How to Use Contact Management in Data Driven Marketing
You can use contact management in data driven marketing to prevent over-communicating with your customers. For example a couple took a cruise several years ago. When they returned home, they discovered a marketing packet from the cruise line in their mailbox. It was quite an expensive packet as marketing packets go. It included a high-quality color catalog listing some available itineraries.
Nothing really remarkable about that. Except that two days later they received another one, with slightly different itineraries and dates. The next day they received a postcard with a discounted offer. The day after, an offer to join their frequent cruiser program.
The couple had already decided that it was a nice enough cruise, but they weren’t really interested in taking another. But being the curious marketers they are, they wanted to see how long this communication deluge would go on. So they didn’t even attempt to get off of the cruise line’s mailing list.

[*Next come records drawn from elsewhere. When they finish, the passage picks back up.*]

Crystal record: Ti2CrMo3 (R-3m)

Ti2CrMo3 was modelled from TiCr2 (Fd-3m) by replacing 75% of the Cr by Mo in an ordered pattern.

How was it computed?
Structure relaxed by r2SCAN in our DFT code. Relaxed separately: the hybrid HSE06 (our DFT code) and PBEsol (our DFT code).

Computing times, on virtual CPUs of a shared AMD EPYC server
Method | k-points | One run
r2SCAN (our DFT code) | 10×10×10 | 78 s on 1 CPU
PBEsol (our DFT code) | 10×10×10 | 39 s on 1 CPU
OFR2 (VASP) | 10×10×10 | not given
HSE06 (our DFT code) | 8×8×8 | 55 s on 6 CPUs
HSEsol (our DFT code) | 8×8×8 | 51 s on 6 CPUs
PBEsol+DMFT (w2dynamics) | 10×10×10 | not given
One run is the wall time to compute the 6-atom cell from scratch, at fixed geometry with those k-points, plus any analysis of its bands, orbitals and charges, which differs between methods. DMFT's k-points and times are for primitive cells, which can have fewer atoms, and one run covers its bands and all the iterations of its loop.

The properties listed below are for a state with no moment on Cr. HSE06 tends to make a metal's bands too wide and its moments too large, so a GGA is often nearer to measurement. The density of states is a broadened average over interpolated bands, and can be 20% or more from the value at the Fermi level itself.

Where are the atoms?
data_Ti2CrMo3
_symmetry_space_group_name_H-M 'R-3m'
_symmetry_Int_Tables_number 166
_cell_length_a 5.197
_cell_length_b 5.197
_cell_length_c 12.228
_cell_angle_alpha 90
_cell_angle_beta 90
_cell_angle_gamma 120
loop_
_atom_site_label
_atom_site_fract_x
_atom_site_fract_y
_atom_site_fract_z
Ti1 0 0 0.3746
Cr1 0 0 0
Mo1 0 0.5 0.5

What does the calculation predict?
Property | Method and value
Formation energy (eV/atom) | r2SCAN gives 0.035, HSE06 gives 0.173, PBEsol gives −0.006
Volume per atom (Å³) | r2SCAN gives 15.89, HSE06 gives 15.64, PBEsol gives 15.57
Bulk modulus (GPa) | HSE06 gives 218, PBEsol gives 208
Density of states within 0.4 eV of E_F (states/eV per atom) | r2SCAN gives 0.63, HSE06 gives 0.43, PBEsol gives 0.70
Shear modulus (GPa) | HSE06 gives 79, PBEsol gives 68
Debye temperature from elasticity (K) | HSE06 gives 427, PBEsol gives 397

It has no band gap in r2SCAN, and the states at the Fermi level are mainly Mo d, Ti d and Cr d. It has none in HSE06 or HSEsol either. Dynamical mean-field theory (PBEsol+DMFT in w2dynamics; U = 4.5 eV and J = 0.7 eV on Cr d; U = 3.2 eV and J = 0.53 eV on Mo d; U = 3.7 eV and J = 0.57 eV on Ti d) describes the paramagnet at 600 K. Such results depend on U and J. The paramagnet is a Fermi liquid. It has a mass enhancement of 1.2 and no large unscreened d moment.

What is known of its stability?
At 0 K, r2SCAN finds no imaginary vibration at the zone centre. In r2SCAN it is unstable against its elements.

Computed properties of Zr4BTe4 (C2/m)

The starting structure is a guess, made by putting other elements into another crystal's structure, and relaxing or resizing it with learned potentials.

Our DFT code relaxed the cell in PBEsol, with our DFT code's soft PAW datasets, plane waves to 420 eV, Gaussian smearing of 0.1 eV. That geometry also served for the hybrid HSE06 (our DFT code) and the hybrid HSEsol (our DFT code). A copy was also relaxed with the machine-learned potential PET-OMAD-S.

Computing times, on virtual CPUs of a shared AMD EPYC server
Method | k-points | One run
PBEsol (our DFT code) | 8×8×8 | 1.8 min on 1 CPU
r2SCAN (VASP) | 8×8×8 | not given
HSE06 (our DFT code) | 8×8×8 | 65 s on 16 CPUs
HSEsol (our DFT code) | 8×8×8 | 60 s on 16 CPUs
PET-OMAD-S | n/a | under 1 s on 1 CPU
One run is the wall time to compute the 9-atom cell from scratch, at fixed geometry with those k-points, plus any analysis of its bands, orbitals and charges, which differs between methods.

HSE06 tends to make a metal's bands too wide and its moments too large, so a GGA is often nearer to measurement. HSEsol tends to make a metal's bands too wide and its moments too large, so a GGA is often nearer to measurement. HSEsol is HSE06's screened hybrid on PBEsol in place of PBE. The density of states is a broadened average over interpolated bands, and can be 20% or more from the value at the Fermi level itself.

Property | Method and value
Formation energy (eV/atom) | PBEsol gives −0.945, PET-OMAD-S gives −0.945
Volume per atom (Å³) | PBEsol gives 23.35, PET-OMAD-S gives 23.32
Bulk modulus (GPa) | PBEsol gives 65, PET-OMAD-S gives 58
Density of states at E_F (states/eV per atom) | PBEsol gives 0.35, HSE06 gives 0.25, HSEsol gives 0.25
Shear modulus (GPa) | PBEsol gives 49, PET-OMAD-S gives 42
Debye temperature from elasticity (K) | PBEsol gives 305, PET-OMAD-S gives 282
Highest phonon at Γ (cm⁻¹) | PBEsol gives 560, PET-OMAD-S gives 567

It has no band gap in PBEsol, and the states at the Fermi level are mainly Zr d. It has none in HSE06 or HSEsol either.

At 0 K, PBEsol finds no imaginary vibration at the zone centre.

The crystal is monoclinic (C2/m). Its primitive cell in POSCAR format:
Zr4BTe4
1.0
0 -3.7456 0
-6.6943 1.8728 -0.0105
-1.5528 1.8728 -8.3837
B Zr Te
1 4 4
Direct
0 0 0
0.8285 0.9116 0.7453
0.1715 0.0884 0.2547
0.5752 0.2297 0.9207
0.4248 0.7703 0.0793
0.8129 0.4225 0.2033
0.1871 0.5775 0.7967
0.6024 0.7918 0.4131
0.3976 0.2082 0.5869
Be8HfSc3 (Fmmm)

This crystal was modelled from Be2Hf (P6/mmm) by replacing 75% of the Hf by Zr in an ordered pattern, then replacing Zr by Sc.

How was it computed?
r2SCAN: meta-GGA DFT (our DFT code), gave the structure
HSE06: hybrid DFT (our DFT code), at the r2SCAN geometry
PBEsol: plane-wave DFT (VASP), relaxed for itself

Computing times, on virtual CPUs of a shared AMD EPYC server
Method | k-points | One run
r2SCAN (our DFT code) | 7×7×7 | 58 s on 1 CPU
r2SCAN (VASP) | 7×7×7 | not given
PBEsol (VASP) | 7×7×7 | not given
r2SCAN-L (VASP) | 7×7×7 | not given
r2SCAN+SOC (our DFT code) | 7×7×7 | 69 s on 2 CPUs
HSE06 (our DFT code) | 7×7×7 | 36 s on 8 CPUs
HISS (our DFT code) | 7×7×7 | 38 s on 8 CPUs
One run is the wall time to compute the 12-atom cell from scratch, at fixed geometry with those k-points, plus any analysis of its bands, orbitals and charges, which differs between methods.

A machine-learned potential finds that this structure, once disturbed, distorts and gains at least 33 meV per atom. HSE06 tends to make a metal's bands too wide and its moments too large, so a GGA is often nearer to measurement. The density of states is a broadened average over interpolated bands, and can be 20% or more from the value at the Fermi level itself.

Where are the atoms?
The crystal is orthorhombic (Fmmm). Its primitive cell in POSCAR format:
Be8HfSc3
1.0
-1.9366 -3.3543 -3.1467
1.9366 3.3543 -3.1467
5.8057 -3.3519 -3.1467
Be Sc Hf
8 3 1
Direct
0.5822 0.0822 0.8355
0.5649 0.5649 0.3317
0.1035 0.1035 0.3317
0.0822 0.5822 0.8355
0.4178 0.9178 0.1645
0.4351 0.4351 0.6683
0.8965 0.8965 0.6683
0.9178 0.4178 0.1645
0 0 0
0 0.5 0.5
0.5 0 0.5
0.5 0.5 0

What does the calculation predict?
Formation energy (eV/atom): r2SCAN gives −0.093, PBEsol gives −0.066
Volume per atom (Å³): r2SCAN gives 13.62, PBEsol gives 13.33
Density of states within 0.4 eV of E_F (states/eV per atom): r2SCAN gives 0.59, HSE06 gives 0.44, PBEsol gives 0.65

It has no band gap in r2SCAN, and the states at the Fermi level are mainly Sc d and Be p. It has none in HSE06 or HISS either.

What is known of its stability?
At 0 K, the machine-learned potential PET-MAD-S 1.6 finds it unstable, with imaginary vibration at the zone centre (down to 206i cm⁻¹).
Crystal record: Ba2VOF6 (Cc)

The starting structure is that of Ba2TiOF6 (Cc), with Ti replaced by V.

Method
VASP relaxed the atoms and the lattice in PBE+U, with PBE PAW potentials (O, F, V_pv, Ba_sv_GW), a 520 eV cutoff, Gaussian smearing of 0.05 eV, U = 3.25 eV on V d and 4×4×4 k-points along the computed cell's own vectors. r2SCAN was run once at that geometry, with no U, from the same starting spins. The spins are collinear and spin–orbit coupling is left out, so no moment has an orbital part. An atom's moment is the part within a sphere round it, so the atoms' moments needn't add up to the cell's. In a test, such moments on V to Ni lay typically 0.2 to 0.4 μB from measured ordered moments. In a test, a search of spin orders like the one below ended with antiparallel spins for three in four known antiferromagnets, and with parallel ones for seven in eight ferromagnets.

Computing times, on virtual CPUs of a shared Intel Xeon server
Method | k-points | Work | Runs | Total CPU time
PBE+U (VASP) | 4×4×4 | 1 cell of 20 atoms, relaxed | 3 | 3.5 h
r2SCAN (VASP) | 4×4×4 | 1 cell of 20 atoms, fixed geometry | 1 | 2.5 h
A total includes any relaxation, mostly from another method's geometry, and further runs for band edges, spin states, other properties or references, whose cells and meshes can differ.

The PBE+U formation energy is against the pure elements, each relaxed by the same method but with no U on V. It includes the fitted corrections of Wang et al. (2021) that the Materials Project uses: −0.687 eV for each O, −0.462 eV for each F and −1.700 eV for each V. In a test on known compounds, such values lay typically 0.05 eV per atom from measured enthalpies, and over 0.18 in one case of ten. It doesn't show whether the crystal is stable against other compounds.

Results
Net spin moment of the 20-atom cell: PBE+U gives 2.00 μB, r2SCAN gives 2.00 μB
Formation energy: PBE+U gives −3.717 eV/atom
Volume: PBE+U gives 15.86 Å³ per atom

In PBE+U the state given has parallel spins, and a gap at the computed k-points. Its spins started with sizes of 3 μB on V. The crystal was first relaxed from a start with parallel spins, and one other pattern of signs was then tried at that geometry. The first state is the one given. The other had antiparallel spins that cancel, and lay within 1 meV per atom of V of it, above or below. So small a difference leaves the true order open. The relaxation kept the symmetry of the atoms and their starting spins. Any distortions of under 0.02 Å were then averaged out.

Structure
The crystal is monoclinic (Cc). Its 20-atom cell in fractional coordinates:
a, b, c = 7.452, 7.452, 7.202 Å; α, β, γ = 117.06°, 117.06°, 78.12°
O 0.3887 0.274 0.3624
O 0.274 0.3887 0.8624
F 0.8474 0.9227 0.1086
F 0.4221 0.6026 0.7628
F 0.397 0.0568 0.9539
F 0.6045 0.2388 0.7632
F 0.0528 0.2396 0.9811
F 0.5515 0.8455 0.2815
F 0.8455 0.5515 0.7815
F 0.0568 0.397 0.4539
F 0.2388 0.6045 0.2632
F 0.6026 0.4221 0.2628
F 0.9227 0.8474 0.6086
F 0.2396 0.0528 0.4811
V 0.32 0.3341 0.0873
V 0.3341 0.32 0.5873
Ba 0.8233 0.5798 0.1571
Ba 0.8286 0.1719 0.499
Ba 0.1719 0.8286 0.999
Ba 0.5798 0.8233 0.6571

Spin moments in μB, in the same order of atoms:
PBE+U: −0.09 −0.09 0.00 0.01 0.01 0.00 0.01 0.00 0.00 0.01 0.00 0.01 0.00 0.01 1.04 1.04 0.00 0.00 0.00 0.00
r2SCAN: −0.12 −0.12 0.00 0.01 0.01 0.01 0.01 0.00 0.00 0.01 0.01 0.01 0.00 0.01 1.04 1.04 0.00 0.00 0.00 0.00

That was five years ago. Since then, they’ve had four different addresses in three different states. The cruise line keeps finding them, so they’re managing their addresses quite well. But in those five years, they don’t believe they’ve ever gone more than three days without receiving something in the mail from said cruise line. Most of these are glossy, full-color pamphlets or catalogs, and they are sent first class.
The couple is pretty sure that any profit they made from their one cruise has pretty much been spent on marketing by now. From the looks of things, these mail pieces must be costing the cruise line at least a buck apiece for production and postage on average. At two or three per week for five years, that works out to somewhere between $500 and $750.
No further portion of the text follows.